__WORK TO COMPLETE__: In the material below, find every line containing the string "Fermi" and return it.

__INFORMATION PROVIDED__:
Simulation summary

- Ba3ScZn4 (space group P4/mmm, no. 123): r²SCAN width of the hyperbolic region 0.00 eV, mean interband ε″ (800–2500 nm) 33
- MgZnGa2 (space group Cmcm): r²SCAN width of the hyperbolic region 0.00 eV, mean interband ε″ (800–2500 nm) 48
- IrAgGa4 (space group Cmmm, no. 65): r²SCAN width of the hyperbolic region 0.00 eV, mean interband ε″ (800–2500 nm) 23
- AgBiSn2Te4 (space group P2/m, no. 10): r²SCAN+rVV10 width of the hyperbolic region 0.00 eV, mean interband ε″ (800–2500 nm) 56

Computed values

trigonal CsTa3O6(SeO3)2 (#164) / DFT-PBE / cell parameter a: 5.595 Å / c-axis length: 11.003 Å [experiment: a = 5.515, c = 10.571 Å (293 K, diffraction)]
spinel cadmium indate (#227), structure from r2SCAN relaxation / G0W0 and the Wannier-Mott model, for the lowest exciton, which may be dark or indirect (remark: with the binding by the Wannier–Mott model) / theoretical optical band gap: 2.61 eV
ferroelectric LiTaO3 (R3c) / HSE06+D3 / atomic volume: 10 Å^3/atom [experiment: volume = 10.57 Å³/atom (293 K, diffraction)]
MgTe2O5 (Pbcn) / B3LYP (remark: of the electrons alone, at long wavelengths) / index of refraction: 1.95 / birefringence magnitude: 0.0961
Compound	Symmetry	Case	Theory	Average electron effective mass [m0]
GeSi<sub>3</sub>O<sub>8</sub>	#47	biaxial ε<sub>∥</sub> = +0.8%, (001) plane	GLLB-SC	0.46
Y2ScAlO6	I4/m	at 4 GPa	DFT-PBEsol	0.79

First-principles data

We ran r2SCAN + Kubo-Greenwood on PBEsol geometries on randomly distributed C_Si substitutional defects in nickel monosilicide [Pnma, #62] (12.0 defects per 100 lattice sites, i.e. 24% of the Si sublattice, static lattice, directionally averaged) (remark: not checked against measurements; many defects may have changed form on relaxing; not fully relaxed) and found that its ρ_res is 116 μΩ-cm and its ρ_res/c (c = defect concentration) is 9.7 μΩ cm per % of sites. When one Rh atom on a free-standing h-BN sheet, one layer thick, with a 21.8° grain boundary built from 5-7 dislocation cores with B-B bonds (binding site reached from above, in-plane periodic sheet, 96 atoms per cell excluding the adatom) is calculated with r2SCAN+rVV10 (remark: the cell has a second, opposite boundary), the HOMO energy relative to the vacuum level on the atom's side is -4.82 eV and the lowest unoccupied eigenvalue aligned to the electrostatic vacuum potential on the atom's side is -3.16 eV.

--

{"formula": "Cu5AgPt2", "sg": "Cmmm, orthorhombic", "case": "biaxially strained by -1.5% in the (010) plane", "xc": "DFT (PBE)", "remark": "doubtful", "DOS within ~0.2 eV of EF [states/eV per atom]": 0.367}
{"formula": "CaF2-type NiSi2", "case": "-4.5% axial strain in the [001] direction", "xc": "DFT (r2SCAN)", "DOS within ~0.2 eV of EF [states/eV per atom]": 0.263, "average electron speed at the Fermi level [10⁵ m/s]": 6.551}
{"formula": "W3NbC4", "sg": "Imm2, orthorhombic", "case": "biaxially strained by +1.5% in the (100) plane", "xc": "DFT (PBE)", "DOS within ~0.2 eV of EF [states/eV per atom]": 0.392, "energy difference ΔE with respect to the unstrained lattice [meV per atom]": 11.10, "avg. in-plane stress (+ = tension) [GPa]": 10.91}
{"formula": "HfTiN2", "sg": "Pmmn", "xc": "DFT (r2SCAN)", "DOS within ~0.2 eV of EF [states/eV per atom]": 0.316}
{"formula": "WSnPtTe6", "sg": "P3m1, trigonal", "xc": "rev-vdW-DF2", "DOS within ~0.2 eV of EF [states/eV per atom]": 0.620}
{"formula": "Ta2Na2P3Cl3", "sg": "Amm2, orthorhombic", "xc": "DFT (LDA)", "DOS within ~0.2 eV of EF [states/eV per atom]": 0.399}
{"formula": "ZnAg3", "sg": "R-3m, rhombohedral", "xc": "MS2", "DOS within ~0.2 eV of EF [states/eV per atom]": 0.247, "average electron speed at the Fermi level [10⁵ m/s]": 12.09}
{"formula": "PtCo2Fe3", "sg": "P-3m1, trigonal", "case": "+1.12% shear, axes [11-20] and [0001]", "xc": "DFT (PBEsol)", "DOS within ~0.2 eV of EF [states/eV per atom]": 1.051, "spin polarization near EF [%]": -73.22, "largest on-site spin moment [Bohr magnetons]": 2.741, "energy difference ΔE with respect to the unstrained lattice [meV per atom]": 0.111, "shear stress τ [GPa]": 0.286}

__EXPECTED ANSWER__:
{"formula": "CaF2-type NiSi2", "case": "-4.5% axial strain in the [001] direction", "xc": "DFT (r2SCAN)", "DOS within ~0.2 eV of EF [states/eV per atom]": 0.263, "average electron speed at the Fermi level [10⁵ m/s]": 6.551}
{"formula": "ZnAg3", "sg": "R-3m, rhombohedral", "xc": "MS2", "DOS within ~0.2 eV of EF [states/eV per atom]": 0.247, "average electron speed at the Fermi level [10⁵ m/s]": 12.09}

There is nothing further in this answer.